Work item
Determine how many lines of the data include the word "from", and write only that number.

======== Data

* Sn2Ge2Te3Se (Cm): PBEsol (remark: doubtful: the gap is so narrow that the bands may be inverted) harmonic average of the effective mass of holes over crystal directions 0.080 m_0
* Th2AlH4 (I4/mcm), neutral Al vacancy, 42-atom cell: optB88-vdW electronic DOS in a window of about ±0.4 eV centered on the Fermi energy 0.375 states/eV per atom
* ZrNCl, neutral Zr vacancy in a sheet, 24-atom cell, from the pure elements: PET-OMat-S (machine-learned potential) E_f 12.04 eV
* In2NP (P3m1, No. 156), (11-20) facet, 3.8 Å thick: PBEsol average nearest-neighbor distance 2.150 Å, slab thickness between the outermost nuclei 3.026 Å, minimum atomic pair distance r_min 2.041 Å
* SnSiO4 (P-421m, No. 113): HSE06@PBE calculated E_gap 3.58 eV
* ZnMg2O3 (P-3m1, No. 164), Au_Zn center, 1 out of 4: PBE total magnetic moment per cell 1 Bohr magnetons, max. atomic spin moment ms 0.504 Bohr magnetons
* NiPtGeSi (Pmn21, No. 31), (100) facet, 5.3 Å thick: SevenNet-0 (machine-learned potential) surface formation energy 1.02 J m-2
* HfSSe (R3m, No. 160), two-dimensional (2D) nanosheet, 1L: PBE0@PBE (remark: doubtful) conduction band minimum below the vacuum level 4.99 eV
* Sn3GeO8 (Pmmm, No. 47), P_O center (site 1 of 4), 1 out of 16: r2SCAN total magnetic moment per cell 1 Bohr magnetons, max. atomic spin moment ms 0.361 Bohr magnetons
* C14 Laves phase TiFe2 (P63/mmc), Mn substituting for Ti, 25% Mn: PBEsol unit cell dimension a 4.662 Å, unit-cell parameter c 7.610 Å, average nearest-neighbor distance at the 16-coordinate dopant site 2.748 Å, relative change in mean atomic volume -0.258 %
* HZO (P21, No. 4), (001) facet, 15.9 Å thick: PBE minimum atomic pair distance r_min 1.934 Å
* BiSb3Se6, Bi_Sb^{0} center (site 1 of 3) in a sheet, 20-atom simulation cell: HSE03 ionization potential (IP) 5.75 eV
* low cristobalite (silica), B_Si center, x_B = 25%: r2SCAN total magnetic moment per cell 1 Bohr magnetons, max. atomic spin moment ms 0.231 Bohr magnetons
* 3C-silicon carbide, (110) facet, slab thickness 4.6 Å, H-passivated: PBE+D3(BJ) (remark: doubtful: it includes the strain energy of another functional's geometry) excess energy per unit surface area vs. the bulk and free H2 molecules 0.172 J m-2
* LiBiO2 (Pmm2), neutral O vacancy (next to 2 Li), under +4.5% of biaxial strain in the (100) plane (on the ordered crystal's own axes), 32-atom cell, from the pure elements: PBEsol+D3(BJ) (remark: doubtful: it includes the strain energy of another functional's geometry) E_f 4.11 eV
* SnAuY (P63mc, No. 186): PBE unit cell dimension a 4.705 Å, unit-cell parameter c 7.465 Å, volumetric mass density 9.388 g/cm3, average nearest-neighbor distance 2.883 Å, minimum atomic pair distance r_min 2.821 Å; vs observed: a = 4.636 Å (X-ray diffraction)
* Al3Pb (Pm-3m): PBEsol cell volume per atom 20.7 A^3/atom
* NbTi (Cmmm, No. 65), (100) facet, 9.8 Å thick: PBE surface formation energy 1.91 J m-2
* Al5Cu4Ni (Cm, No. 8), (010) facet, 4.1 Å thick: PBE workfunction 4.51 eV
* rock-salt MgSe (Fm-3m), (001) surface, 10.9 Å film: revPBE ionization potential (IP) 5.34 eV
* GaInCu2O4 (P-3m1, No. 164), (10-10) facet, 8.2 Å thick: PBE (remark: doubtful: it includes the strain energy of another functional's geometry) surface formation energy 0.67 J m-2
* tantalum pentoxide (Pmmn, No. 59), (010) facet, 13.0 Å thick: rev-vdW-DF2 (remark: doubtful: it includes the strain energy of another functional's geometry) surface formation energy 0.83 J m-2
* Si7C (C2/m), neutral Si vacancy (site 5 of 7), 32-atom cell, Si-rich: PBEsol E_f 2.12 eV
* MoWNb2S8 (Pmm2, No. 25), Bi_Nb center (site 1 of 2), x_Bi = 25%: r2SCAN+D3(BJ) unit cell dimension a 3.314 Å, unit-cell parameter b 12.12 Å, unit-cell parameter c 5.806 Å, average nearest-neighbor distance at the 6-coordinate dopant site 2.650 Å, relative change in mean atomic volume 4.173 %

================
======== Data

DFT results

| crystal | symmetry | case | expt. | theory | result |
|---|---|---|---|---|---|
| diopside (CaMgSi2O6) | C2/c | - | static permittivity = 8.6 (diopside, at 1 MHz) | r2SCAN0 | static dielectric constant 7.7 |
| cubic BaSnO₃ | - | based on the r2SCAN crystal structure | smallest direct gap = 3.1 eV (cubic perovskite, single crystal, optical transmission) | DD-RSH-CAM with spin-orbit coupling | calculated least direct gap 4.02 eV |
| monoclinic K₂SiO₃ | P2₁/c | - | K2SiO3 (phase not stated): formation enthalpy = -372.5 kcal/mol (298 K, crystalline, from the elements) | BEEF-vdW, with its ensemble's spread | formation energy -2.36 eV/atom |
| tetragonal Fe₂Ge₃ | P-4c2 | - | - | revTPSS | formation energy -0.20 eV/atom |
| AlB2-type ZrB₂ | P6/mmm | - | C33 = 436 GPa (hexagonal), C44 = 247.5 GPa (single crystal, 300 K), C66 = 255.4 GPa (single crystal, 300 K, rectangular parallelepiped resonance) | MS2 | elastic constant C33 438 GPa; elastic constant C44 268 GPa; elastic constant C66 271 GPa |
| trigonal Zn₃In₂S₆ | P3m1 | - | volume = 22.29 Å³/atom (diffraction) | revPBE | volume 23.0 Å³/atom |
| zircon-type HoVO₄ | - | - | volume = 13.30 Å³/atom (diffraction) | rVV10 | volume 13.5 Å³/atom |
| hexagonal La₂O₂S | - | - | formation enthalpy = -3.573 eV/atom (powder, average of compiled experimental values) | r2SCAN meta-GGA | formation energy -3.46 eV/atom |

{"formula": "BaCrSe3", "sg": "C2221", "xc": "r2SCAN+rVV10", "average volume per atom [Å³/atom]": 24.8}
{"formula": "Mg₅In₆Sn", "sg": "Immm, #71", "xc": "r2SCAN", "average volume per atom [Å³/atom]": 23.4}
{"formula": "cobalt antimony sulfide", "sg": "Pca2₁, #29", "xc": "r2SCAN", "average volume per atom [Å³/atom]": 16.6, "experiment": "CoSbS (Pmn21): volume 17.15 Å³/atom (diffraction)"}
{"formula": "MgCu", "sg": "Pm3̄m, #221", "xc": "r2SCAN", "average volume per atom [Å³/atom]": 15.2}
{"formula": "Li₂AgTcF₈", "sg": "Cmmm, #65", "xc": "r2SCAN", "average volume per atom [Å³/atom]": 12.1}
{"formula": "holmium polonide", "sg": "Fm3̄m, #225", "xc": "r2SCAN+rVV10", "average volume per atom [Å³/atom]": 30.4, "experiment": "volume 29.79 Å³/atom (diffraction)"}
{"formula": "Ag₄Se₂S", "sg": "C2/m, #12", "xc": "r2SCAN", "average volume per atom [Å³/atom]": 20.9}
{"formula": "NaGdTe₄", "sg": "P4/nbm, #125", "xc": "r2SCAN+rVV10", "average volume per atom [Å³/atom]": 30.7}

================

Your solution
3